List every argument pattern that the first case statement in the shell scripting text, under "1. Argument Forwarding", matches in order to skip Java/script arguments.

SOURCE PASSAGE ::
=-=-=-=-=
1. Argument Forwarding

# Clean argument forwarding - remove parsed flags, pass the rest
forwardArgs=()
for arg in "$@"; do
    case "$arg" in
        -Xmx*|--mem=*|--mode=*|-ea|-da|--verbose) 
            # Skip Java/script arguments
            ;;
        *)
            forwardArgs+=("$arg")
            ;;
    esac
done

java $JAVA_FLAGS tools.YourTool "${forwardArgs[@]}"

2. Multi-Tool Scripts

# Handle multiple tool modes
TOOL_MODE="primary"
for arg in "$@"; do
    case "$arg" in
        --validate) TOOL_MODE="validator" ;;
        --analyze) TOOL_MODE="analyzer" ;;
        --convert) TOOL_MODE="converter" ;;
    esac
done

case "$TOOL_MODE" in
    "validator") java $JAVA_FLAGS tools.Validator "${forwardArgs[@]}" ;;
    "analyzer") java $JAVA_FLAGS tools.Analyzer "${forwardArgs[@]}" ;;
    "converter") java $JAVA_FLAGS tools.Converter "${forwardArgs[@]}" ;;
    *) java $JAVA_FLAGS tools.PrimaryTool "${forwardArgs[@]}" ;;
esac

3. Error Handling

executeTool() {
    local CMD="java $EA $EOOM $SIMD $XMX $XMS -cp $CP tools.YourTool $@"
    
    if [ "$VERBOSE" = "1" ]; then
        echo "Executing: $CMD" >&2
    fi
    
    eval $CMD
    local EXIT_CODE=$?
    
    if [ $EXIT_CODE -ne 0 ]; then
        echo "Error: Tool execution failed with exit code $EXIT_CODE" >&2
        if [ $EXIT_CODE -eq 134 ]; then
            echo "Hint: This may be an assertion failure. Try running with -da flag." >&2
        elif [ $EXIT_CODE -eq 137 ]; then
            echo "Hint: Process was killed, likely out of memory. Try increasing -Xmx." >&2
        fi
        exit $EXIT_CODE
    fi
}

Reusable Infrastructure Setup

Project Integration

  1. Copy auxiliary scripts to your project root:

    • memdetect.sh (memory detection)
    • javasetup.sh (Java setup)
    • projectsetup.sh (project-specific config)
=-=-=-=-=
DATA FOR ANALYSIS ::

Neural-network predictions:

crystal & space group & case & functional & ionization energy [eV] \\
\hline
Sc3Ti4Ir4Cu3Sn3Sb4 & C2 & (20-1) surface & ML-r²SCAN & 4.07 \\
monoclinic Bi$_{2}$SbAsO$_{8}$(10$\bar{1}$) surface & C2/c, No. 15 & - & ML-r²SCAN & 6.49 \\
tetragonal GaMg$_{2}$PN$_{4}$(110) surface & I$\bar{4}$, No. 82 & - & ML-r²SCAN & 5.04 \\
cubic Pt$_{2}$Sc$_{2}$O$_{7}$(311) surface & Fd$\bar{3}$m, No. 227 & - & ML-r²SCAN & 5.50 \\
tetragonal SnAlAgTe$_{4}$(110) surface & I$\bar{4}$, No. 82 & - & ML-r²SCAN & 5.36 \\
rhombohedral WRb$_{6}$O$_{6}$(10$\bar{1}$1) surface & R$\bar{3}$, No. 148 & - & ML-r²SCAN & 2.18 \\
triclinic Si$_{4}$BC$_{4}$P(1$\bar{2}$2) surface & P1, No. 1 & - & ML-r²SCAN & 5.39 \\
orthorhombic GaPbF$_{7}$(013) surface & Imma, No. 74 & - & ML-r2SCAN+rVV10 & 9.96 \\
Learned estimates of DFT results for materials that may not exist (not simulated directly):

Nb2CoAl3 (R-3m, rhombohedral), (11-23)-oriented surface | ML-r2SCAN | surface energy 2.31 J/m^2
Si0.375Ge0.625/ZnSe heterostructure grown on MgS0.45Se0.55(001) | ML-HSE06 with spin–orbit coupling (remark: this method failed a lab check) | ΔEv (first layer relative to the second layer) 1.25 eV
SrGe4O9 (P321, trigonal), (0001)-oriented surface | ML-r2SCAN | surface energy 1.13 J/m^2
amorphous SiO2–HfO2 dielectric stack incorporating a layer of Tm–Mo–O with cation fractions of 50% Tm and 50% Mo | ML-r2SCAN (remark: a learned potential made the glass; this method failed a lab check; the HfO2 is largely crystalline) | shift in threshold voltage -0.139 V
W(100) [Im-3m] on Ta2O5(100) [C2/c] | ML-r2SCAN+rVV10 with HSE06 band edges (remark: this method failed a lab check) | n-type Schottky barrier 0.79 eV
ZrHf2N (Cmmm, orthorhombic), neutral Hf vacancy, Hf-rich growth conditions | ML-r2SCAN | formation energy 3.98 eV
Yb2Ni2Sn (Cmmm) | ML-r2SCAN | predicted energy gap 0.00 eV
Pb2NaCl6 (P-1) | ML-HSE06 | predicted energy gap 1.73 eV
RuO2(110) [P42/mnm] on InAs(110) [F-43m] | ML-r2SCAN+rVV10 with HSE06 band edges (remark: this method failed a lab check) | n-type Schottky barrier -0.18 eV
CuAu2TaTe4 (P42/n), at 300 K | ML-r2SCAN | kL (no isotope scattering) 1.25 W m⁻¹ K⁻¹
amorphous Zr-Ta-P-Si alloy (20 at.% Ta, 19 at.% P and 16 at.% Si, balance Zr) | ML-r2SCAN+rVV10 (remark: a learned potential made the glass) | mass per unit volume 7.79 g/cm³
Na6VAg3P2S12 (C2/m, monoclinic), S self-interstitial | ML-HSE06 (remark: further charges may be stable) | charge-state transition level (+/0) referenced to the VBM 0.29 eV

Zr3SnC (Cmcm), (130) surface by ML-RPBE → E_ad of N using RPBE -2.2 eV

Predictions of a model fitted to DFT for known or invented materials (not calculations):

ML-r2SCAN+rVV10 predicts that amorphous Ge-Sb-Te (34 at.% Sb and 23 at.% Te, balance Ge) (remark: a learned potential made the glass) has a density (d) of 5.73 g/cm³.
=-=-=-=-=
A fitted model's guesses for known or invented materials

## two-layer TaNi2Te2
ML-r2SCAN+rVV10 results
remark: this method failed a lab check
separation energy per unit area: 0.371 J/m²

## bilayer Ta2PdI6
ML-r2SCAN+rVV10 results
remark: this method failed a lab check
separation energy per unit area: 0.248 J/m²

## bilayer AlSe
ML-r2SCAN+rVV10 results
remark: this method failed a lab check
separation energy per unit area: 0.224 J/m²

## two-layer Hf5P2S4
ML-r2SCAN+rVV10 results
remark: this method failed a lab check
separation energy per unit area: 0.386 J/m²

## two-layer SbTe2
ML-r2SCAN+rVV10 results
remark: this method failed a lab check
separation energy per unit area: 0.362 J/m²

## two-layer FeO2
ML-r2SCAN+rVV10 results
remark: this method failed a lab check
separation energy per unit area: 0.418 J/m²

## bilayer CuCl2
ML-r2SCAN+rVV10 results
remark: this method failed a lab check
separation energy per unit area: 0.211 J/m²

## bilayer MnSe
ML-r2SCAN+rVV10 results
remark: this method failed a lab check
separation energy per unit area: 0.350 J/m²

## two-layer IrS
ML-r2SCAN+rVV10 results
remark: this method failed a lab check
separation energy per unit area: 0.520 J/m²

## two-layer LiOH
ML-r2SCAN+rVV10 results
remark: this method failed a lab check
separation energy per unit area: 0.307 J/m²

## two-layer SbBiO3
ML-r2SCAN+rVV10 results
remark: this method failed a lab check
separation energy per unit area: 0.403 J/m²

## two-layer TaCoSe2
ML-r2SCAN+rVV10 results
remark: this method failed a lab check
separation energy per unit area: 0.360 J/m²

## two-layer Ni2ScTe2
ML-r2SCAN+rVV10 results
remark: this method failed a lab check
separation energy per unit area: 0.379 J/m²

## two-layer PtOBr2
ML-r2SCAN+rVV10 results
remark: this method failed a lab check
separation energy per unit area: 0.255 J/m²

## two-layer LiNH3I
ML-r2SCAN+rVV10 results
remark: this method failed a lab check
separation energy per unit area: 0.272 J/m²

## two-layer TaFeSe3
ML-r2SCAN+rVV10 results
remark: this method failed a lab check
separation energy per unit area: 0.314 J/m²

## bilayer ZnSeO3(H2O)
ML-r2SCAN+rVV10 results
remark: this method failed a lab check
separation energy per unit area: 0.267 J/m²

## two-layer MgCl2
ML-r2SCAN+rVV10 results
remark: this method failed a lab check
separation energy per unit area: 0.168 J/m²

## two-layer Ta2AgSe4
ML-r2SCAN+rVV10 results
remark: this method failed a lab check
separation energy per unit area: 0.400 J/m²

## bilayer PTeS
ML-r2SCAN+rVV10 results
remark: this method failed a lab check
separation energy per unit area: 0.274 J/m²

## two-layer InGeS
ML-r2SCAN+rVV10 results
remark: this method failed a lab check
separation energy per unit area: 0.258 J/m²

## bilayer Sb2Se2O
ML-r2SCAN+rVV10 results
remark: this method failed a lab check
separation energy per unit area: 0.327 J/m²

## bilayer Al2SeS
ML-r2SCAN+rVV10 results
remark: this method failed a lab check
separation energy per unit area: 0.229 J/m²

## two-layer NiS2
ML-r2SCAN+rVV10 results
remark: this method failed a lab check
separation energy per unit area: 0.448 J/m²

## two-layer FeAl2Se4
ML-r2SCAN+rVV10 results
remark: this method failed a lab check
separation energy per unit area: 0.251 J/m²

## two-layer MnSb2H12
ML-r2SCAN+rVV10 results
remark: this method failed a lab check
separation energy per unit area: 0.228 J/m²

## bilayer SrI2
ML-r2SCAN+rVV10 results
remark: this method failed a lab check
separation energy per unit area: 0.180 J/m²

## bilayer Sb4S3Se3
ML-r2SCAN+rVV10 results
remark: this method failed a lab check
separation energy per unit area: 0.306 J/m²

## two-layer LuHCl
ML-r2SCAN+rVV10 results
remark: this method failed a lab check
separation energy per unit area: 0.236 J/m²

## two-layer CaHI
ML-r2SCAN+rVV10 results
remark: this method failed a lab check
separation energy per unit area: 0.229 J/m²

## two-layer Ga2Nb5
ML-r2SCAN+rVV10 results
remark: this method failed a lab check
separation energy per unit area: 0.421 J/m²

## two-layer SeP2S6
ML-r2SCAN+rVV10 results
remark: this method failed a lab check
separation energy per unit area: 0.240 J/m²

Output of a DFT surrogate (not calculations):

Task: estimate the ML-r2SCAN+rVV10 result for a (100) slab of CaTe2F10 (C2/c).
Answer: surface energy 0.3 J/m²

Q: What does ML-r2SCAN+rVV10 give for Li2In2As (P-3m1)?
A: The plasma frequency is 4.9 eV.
=-=-=-=-=
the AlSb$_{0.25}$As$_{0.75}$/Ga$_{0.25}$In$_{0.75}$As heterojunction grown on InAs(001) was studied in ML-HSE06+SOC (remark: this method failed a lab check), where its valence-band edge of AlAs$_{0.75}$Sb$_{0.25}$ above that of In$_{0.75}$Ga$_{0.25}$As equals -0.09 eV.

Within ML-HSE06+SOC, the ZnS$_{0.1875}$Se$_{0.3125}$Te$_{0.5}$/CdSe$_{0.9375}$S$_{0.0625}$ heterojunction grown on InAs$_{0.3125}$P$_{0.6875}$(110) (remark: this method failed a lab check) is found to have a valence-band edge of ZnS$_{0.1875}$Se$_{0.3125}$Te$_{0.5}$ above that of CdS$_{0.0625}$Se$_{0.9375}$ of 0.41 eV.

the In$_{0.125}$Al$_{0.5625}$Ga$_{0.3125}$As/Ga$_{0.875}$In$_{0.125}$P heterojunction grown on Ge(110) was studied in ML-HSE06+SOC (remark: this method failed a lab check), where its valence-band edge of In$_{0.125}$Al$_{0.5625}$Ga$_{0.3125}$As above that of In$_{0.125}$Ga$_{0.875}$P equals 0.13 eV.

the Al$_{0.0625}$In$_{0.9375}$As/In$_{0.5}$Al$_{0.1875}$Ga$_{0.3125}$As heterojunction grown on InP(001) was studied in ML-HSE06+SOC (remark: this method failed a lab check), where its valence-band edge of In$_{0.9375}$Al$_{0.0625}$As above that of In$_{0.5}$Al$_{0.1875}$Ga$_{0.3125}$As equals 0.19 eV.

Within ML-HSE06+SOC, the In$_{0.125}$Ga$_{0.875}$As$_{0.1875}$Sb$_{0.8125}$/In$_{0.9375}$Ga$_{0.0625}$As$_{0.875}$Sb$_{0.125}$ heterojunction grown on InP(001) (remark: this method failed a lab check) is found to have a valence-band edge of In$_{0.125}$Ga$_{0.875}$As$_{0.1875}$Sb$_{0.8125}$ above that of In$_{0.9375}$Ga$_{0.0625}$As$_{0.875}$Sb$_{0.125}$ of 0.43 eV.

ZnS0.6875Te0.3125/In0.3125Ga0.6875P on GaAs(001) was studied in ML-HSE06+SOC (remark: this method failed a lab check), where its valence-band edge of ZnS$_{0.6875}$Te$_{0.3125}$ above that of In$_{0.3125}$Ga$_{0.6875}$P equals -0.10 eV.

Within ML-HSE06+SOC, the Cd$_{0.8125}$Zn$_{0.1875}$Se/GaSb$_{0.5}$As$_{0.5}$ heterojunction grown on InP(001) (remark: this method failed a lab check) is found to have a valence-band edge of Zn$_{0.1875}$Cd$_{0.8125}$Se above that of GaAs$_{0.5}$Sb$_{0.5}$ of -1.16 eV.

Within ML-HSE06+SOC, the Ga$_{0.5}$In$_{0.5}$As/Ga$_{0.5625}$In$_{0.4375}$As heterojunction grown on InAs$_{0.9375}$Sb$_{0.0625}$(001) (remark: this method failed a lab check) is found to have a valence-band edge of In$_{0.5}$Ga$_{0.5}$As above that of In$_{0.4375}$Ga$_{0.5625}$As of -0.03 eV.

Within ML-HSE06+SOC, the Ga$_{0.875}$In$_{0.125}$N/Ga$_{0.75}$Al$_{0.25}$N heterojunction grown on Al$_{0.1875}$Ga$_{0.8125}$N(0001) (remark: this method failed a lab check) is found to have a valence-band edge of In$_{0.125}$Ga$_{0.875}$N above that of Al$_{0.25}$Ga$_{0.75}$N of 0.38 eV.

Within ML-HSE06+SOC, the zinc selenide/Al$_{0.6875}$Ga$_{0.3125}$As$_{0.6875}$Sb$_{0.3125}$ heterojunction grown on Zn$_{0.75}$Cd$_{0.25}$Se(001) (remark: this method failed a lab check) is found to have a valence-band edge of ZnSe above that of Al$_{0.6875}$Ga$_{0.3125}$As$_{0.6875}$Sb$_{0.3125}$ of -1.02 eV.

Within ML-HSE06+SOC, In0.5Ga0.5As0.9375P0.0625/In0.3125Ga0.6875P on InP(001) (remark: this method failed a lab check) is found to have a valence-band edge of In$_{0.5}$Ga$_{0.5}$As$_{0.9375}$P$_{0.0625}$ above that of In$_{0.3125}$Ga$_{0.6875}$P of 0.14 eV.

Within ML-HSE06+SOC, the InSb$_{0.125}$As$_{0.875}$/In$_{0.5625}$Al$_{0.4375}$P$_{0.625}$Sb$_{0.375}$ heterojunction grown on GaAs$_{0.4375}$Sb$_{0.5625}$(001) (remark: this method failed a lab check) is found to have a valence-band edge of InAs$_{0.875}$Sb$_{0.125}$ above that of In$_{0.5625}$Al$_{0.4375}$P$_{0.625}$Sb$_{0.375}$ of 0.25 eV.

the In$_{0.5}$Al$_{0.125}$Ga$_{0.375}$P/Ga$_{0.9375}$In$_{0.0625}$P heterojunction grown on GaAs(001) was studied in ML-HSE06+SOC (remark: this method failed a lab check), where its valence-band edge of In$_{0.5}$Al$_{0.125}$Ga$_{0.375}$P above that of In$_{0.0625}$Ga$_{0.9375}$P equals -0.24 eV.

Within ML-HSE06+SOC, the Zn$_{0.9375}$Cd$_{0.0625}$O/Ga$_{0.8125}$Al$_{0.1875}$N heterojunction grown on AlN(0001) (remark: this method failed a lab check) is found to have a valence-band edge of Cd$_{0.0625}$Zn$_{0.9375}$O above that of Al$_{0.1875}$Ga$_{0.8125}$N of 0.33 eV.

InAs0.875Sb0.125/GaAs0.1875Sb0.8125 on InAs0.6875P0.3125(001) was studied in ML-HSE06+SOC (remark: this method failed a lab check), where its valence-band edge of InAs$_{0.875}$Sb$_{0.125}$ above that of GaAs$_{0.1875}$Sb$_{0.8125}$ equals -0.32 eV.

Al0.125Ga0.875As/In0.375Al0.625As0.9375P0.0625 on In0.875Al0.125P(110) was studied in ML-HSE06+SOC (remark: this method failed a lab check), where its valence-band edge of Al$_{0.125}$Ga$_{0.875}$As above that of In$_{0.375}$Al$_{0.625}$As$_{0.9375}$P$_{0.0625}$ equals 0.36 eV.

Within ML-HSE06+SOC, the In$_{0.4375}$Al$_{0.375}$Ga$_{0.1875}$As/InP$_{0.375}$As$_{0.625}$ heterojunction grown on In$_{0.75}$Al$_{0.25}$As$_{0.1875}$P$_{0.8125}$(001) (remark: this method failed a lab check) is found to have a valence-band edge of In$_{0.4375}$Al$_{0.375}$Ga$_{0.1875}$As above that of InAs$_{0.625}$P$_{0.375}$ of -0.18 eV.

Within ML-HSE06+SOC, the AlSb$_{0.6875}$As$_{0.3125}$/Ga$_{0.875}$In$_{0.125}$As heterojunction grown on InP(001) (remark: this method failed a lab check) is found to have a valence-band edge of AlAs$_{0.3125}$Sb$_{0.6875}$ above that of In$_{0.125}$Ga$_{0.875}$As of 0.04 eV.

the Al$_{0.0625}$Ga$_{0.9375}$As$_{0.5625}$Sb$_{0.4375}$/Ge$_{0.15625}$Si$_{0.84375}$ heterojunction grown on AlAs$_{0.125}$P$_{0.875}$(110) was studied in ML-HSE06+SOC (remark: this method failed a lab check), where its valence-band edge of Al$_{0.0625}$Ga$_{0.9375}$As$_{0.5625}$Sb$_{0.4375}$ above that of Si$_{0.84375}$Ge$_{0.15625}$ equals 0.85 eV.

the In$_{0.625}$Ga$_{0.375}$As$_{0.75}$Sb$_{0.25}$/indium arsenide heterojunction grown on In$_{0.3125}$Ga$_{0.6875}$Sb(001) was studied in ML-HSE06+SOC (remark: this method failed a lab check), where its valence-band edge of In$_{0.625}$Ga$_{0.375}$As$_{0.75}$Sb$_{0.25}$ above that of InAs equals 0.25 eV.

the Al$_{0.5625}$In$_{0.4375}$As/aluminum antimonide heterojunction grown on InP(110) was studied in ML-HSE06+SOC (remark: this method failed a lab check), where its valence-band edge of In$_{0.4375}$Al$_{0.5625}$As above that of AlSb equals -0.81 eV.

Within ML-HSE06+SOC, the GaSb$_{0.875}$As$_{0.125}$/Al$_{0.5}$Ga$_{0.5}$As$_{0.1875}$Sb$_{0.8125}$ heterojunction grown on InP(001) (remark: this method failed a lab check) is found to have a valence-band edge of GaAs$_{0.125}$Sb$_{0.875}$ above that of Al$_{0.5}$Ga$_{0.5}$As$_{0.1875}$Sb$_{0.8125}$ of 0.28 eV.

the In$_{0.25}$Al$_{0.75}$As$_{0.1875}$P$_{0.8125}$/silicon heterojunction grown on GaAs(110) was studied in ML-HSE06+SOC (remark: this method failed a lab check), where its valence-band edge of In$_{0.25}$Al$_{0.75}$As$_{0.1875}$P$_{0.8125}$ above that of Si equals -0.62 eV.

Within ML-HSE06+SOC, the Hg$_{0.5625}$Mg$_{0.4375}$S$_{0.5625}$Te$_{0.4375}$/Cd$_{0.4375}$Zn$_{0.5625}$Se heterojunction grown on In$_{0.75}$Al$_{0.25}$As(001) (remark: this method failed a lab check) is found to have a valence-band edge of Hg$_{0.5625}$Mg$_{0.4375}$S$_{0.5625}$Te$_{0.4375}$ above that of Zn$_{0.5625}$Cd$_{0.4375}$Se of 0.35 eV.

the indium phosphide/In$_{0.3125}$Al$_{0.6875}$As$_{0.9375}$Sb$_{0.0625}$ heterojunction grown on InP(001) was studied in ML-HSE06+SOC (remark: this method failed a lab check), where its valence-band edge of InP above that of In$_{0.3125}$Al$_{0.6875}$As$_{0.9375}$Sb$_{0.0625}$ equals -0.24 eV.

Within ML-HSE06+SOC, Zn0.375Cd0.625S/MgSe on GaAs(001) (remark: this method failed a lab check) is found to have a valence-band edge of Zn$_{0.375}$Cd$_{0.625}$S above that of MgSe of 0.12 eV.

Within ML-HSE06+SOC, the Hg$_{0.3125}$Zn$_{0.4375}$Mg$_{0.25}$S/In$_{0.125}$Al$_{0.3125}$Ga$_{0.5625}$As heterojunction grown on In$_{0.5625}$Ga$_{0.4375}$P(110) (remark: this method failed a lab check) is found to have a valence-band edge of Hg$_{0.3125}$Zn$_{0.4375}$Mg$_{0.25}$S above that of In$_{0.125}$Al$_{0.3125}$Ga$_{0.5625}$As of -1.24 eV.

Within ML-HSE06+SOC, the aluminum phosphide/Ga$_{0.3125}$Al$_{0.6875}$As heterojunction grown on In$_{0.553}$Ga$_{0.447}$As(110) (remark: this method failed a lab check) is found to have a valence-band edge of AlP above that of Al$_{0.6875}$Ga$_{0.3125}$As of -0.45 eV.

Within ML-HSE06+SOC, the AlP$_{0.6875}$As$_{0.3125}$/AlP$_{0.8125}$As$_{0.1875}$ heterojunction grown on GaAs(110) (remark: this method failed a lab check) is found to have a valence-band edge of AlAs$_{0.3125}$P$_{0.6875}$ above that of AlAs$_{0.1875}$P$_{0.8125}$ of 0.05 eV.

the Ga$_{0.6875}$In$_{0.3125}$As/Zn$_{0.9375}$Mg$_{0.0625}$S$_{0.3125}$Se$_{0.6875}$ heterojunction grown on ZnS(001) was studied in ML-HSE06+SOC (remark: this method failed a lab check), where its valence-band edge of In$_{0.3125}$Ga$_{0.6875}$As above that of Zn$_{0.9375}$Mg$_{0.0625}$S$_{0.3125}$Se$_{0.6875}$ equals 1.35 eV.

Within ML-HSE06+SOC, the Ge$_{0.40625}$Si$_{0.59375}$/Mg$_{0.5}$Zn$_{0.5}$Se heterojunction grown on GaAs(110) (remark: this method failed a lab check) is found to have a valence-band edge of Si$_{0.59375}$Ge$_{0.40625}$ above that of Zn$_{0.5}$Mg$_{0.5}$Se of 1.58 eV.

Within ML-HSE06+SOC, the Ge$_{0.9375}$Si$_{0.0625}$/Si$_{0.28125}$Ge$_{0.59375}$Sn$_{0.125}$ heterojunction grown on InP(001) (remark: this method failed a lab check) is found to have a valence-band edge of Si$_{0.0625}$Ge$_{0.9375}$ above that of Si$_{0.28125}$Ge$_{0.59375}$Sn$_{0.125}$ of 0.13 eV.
=-=-=-=-=
TASK SOLUTION ::
- -Xmx*
- --mem=*
- --mode=*
- -ea
- -da
- --verbose